After my initial comments about my fellow travelers by the way, one by one throughout all the walking each day, they all spoke to me, in English, and by the end of my trip I actually liked them all!. Although I'm not taking back what I said about them lol!
Our night time trek allowed us to see a 3m long camen (the same family as a crocodile but not one) . We were on the lake and it just appeared. Poking its eyes out the water. Beautiful. My picture doesn't do it justice, instead mine looks like a possible sighting of the Loch Ness Monster! Then we saw a scorpion and another tarantula on separate trees.
Home time
Bed then another early start to get to my bus 3 hours away (2 of which were walking).
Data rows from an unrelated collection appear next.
Values estimated by a neural network for materials that may not exist:

Calculations on Y2Cu3Sn5 in Cmc21, No. 36 with ML-DFT (r2SCAN) yield a bulk resistivity at room temperature of 47 μΩ·cm.
Calculations on a Bi2MgO4(1 1 0) slab in P4/ncc, No. 130 (from the bulk band edges) with ML-hybrid DFT (HSE06) yield a VBM depth below vacuum of 5.92 eV.
Calculations on Li2ZrO2 in Immm with ML-DFT (r2SCAN) yield an E_form of -2.32 eV atom⁻¹.
With ML-r²SCAN+rVV10, we obtain for Ru2IrO7 in R-3m an E_form of -0.91 eV atom⁻¹.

| Compound | Symmetry | System | Theory | Remark | Result |
|---|---|---|---|---|---|
| hexagonal GaN(0001)A with a cubic LaTe(100) overlayer | - | - | ML-r2SCAN+rVV10 | this method failed a lab check | work of separation 2.1 J/m² |
| cubic Rb2Te(111) with a face-centered cubic Ag(100) overlayer | - | - | ML-r2SCAN+rVV10 | this method failed a lab check | work of separation 0.4 J/m² |
| CaErTe2 | R-3m, rhombohedral | - | ML-r2SCAN+rVV10 | - | bulk modulus 55 GPa |
| CoOs in contact with ZrO2 | - | - | ML-r²SCAN | a learned potential made the glass; this method failed a lab check | effective work function 4.5 eV |
| Dy15Ga9P10Pd6 | Cmm2, orthorhombic | - | ML-r²SCAN | 4f levels left out | estimated band gap 0.0 eV |
| amorphous Fe34P58Zr8 | - | - | ML-r²SCAN | a learned potential made the glass | density 5.5 g/cm³ |
| amorphous Y0.62Sc0.38O1.091N0.273 | - | - | ML-r2SCAN+rVV10 | a learned potential made the glass | formation energy -3.3 eV/atom |
| Sc14Hf15N30 | P-3m1, trigonal | - | ML-r²SCAN | - | phonon-limited resistivity at 300 K 20 μΩ cm |
| TiNb5Fe5PtW3(001) surface | P4mm, tetragonal | - | ML-r²SCAN | - | surface energy 2.4 J/m2 |
| RbLiThCl3F3 | P-31c | - | ML-r2SCAN+rVV10 | - | mean electron mass 26 m_e |
| ScPt4In(110) surface | F-43m, cubic | - | ML-r²SCAN | - | surface energy 1.3 J/m2 |
| Ir alloyed with Ti (T = 400 K) | - | - | ML-r²SCAN | - | free energy of segregation to grain boundaries -0.2 eV |
| AgTaO3 | R-3c | N on O's site | ML-r2SCAN with HSE06 band edges | further charges may be stable | transition level above valence band (+1/0) 1.0 eV |
| Fm-3m RbH(100) on I4/mcm AgAuF4(100) | - | - | ML-r2SCAN+rVV10 with HSE06 band edges | - | valence offset (film less substrate) 1.2 eV |
| amorphous Al0.67Si0.21Sr0.12O1.303N0.161 | - | - | ML-r2SCAN+rVV10 | a learned potential made the glass | Young's modulus 120 GPa |
| Al2Zr5N8 | P-3m1 | - | ML-r²SCAN | - | bulk modulus 211 GPa |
formula & symmetry & functional & result \\
\hline
GaMgRhSn3 & R-3m & ML-r²SCAN & ħω_p 4.70 eV \\
N$_{3}$PSrZn & Cc, monoclinic & ML-r²SCAN & r2SCAN-calculated ε$_{inf}$ 4.76 \\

## Y5RuPt4 (P4/mmm)
ML-r²SCAN results
quasi-static Q_LSPR (−ε1/ε2) at 633 nm: 0.61

## SrAg2SiTe2S2 (C2)
ML-r2SCAN with spin–orbit coupling results
valence-band spin-splitting coefficient α: 0.1706 eV Å

## SrNiRhO6 (P312)
ML-r2SCAN+U shifted to the HSE06 gap results
index of refraction at 589 nm for light polarized perpendicular to the c-axis: 3.08

## Fe5Bi2Sn2 (C2/m)
ML-r²SCAN results
R(550 nm): 56.7 %

## Ca2Pt2Mn (Immm)
ML-r²SCAN results
modulus of hydrostatic compression: 81 GPa

## silver niobium oxide (P2_1/c)
ML-DD-r2SCANH with spin-orbit coupling results
DD-r2SCANH minimum direct gap minus fundamental gap: 0.033 eV

## amorphous GeSiTe (atomic ratio Ge:Si:Te = 21:21:58)
ML-r2SCAN+rVV10 results
remark: a learned potential made the glass
average coordination number: 2.8

## GdAl (P4/mmm)
ML-r²SCAN results
R(633 nm): 57.7 %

crystal & symmetry & case & method & work function [eV] \\
\hline
Sc3Mg6Ag & P21/m & (001) surface & ML-DFT (r2SCAN) & 3.59 \\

Output of a DFT surrogate for real and hypothetical materials

[ML-r²SCAN+U shifted to the HSE06 gap] monoclinic Mg2CuTa2O8 (space group C2/c, monoclinic): predicted excess of the optical onset over the energy gap = 0.114 eV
Neural-network predictions:

Within ML-r2SCAN+rVV10, the (001) surface of Cs2Na5AgAs12 (space group C2) is found to have an ionization potential of 3.1 eV.

The (101) facet of Bi1 F6 K1 Tl1 (space group Pmmm) was studied in ML-DFT (r2SCAN), where its ionization potential equals 6.8 eV.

Surrogate-model predictions for materials that may not exist.

Formula	Symmetry	Theory	Directionally averaged lattice thermal conductivity κ$_{l}$ at room temperature for a monoisotopic composition (Peierls–Boltzmann equation, r2SCAN) [W/mK]
GdH$_{3}$S$_{3}$	No. 176	ML-r2SCAN+rVV10	2.10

Values estimated by a neural network for possibly hypothetical materials:

With ML-r2SCAN+rVV10 with HSE06 band edges, we obtain for Fm-3m PbS(110) on I4/mmm K2MgH4(001) a valence band offset (PbS relative to K2MgH4) of 1.2 eV.
Calculations on I-42d CuGaS2(110) with a Fddd RuAl2(001) overlayer with ML-r2SCAN+rVV10 with HSE06 band edges yield a valence band offset (RuAl2 relative to CuGaS2) of 1.3 eV.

Neural-network predictions

With ML-DFT (r2SCAN), we obtain for orthorhombic Dy5NiTe2Pd (Cmcm) a wavelength at the reflectance minimum of 464 nm.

compound, space group, theory, remark, result
SrGa4O7 (strontium gallium oxide), Pmn21, ML-HSE06, -, high-frequency dielectric constant 3.0
cubic HfB12(110) contact to rhombohedral Ba3W2O9(01-12), -, ML-r2SCAN+rVV10 with HSE06 band edges, this method failed a lab check, Ec − EF at the interface 0.9 eV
Predictions of a model fitted to DFT for real and hypothetical materials.

With ML-DFT (r2SCAN), we obtain for CaO8PbV2 in I-4m2, #119 (remark: without LO-TO splitting) a top zone-centre optical mode of 919 cm⁻¹.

triclinic IrNiSe$_6$ (P$\bar{1}$, triclinic) was studied in ML-DFT-r2SCAN, where its shear elastic modulus equals 25 GPa.
Within ML-r2SCAN+rVV10, monoclinic Ga$_3$La$_6$Si$_6$Ge$_2$Te$_{16}$ (P2$_1$/m, monoclinic) is found to have a shear elastic modulus of 23 GPa.
Within ML-DFT-r2SCAN, orthorhombic CuRh$_2$La$_2$ (Cmcm, orthorhombic) is found to have a shear elastic modulus of 19 GPa.
La8Zn4Si16Pd9Rh3 (Cmce) was studied in ML-DFT-r2SCAN, where its shear elastic modulus equals 57 GPa.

# ML estimates for materials that may not exist (not first-principles results)

With ML-r²SCAN with HSE06 band edges, we obtain for a selenium substitutional on fluorine in potassium germanium fluoride (K2GeF6) (P-3m1) (remark: further charges may be stable) an acceptor ionization energy (0/1−) of 5.58 eV.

I said goodbye to everyone and was guided back through the narrow river, back across the lake, back to the massive river with the motorboat, back to the motorbike taxi, back to the agency where I dropped my wellies off, then I was taken to the bus station. All over! Wow! What a mental experience!
One sentence about the 10 hour bus journey: loads to see, back to back films, snacks, stops and 180 degree reclining seat. All for $20. Over and out till Machu Pichhu on Fri! xxx
- comments
Emma Williams Wow!! Sounds amazing, what an experience!! Heard about an earthquake in Chile so look after yourself. Hope your next destination offers more of the same. Miss you xx
Andy Can't find can opener or dust pan and brush !
Heather Sounds amazing .......apart from the spider bit! X
Mum OMG that was amazing to read !! Brilliant Pauline ! I know what you can do when you come home. Write about it book form and it will be made a film !!! Please be careful. Love your comments Andy !! XXXXXXXXXX
Susan Ronaldo in Puerto Maldonaldo! Has a definite ring to it! I just have to say I am stunned that you have taken pictures of all these bugs and spiders without running away screaming! Well done, Pauline! It sounds absolutely amazing and I'm soooo jealous! You're also very brave. Hope you're not getting homesick or feeling lonely. If you are, just remember it's a trip of a lifetime and it will be over in a flash!! xxxxx Love you!!
Gordon Hi Pauline. I just got news you are in Peru. My wife Amparo is from Peru. She was born in Lima but lived her childhood in Chiclayo.Your vist to the jungle sounds great. I haven't been there yet but I have been to Mach Pichu. If you're going to Lima or Chiclayo let me know as we have good friends and family there and you csn contact them if you wish. Best wishes for now. Un beso y abrazo.
Pauline Ha ha thanks everyone. Uncle Gordon thank you for your kind offer. Unfortunately though I am about to head to Arequipa then southern Chile. Hopefully far enough away from the earthquakes in Santiago!! Love to everyone xxx
Anne Lee What a brilliant read indeed. Your words evoke the colours, the sights and the smells, so we can enjoy the trip along with you, without a bead of sweat at all.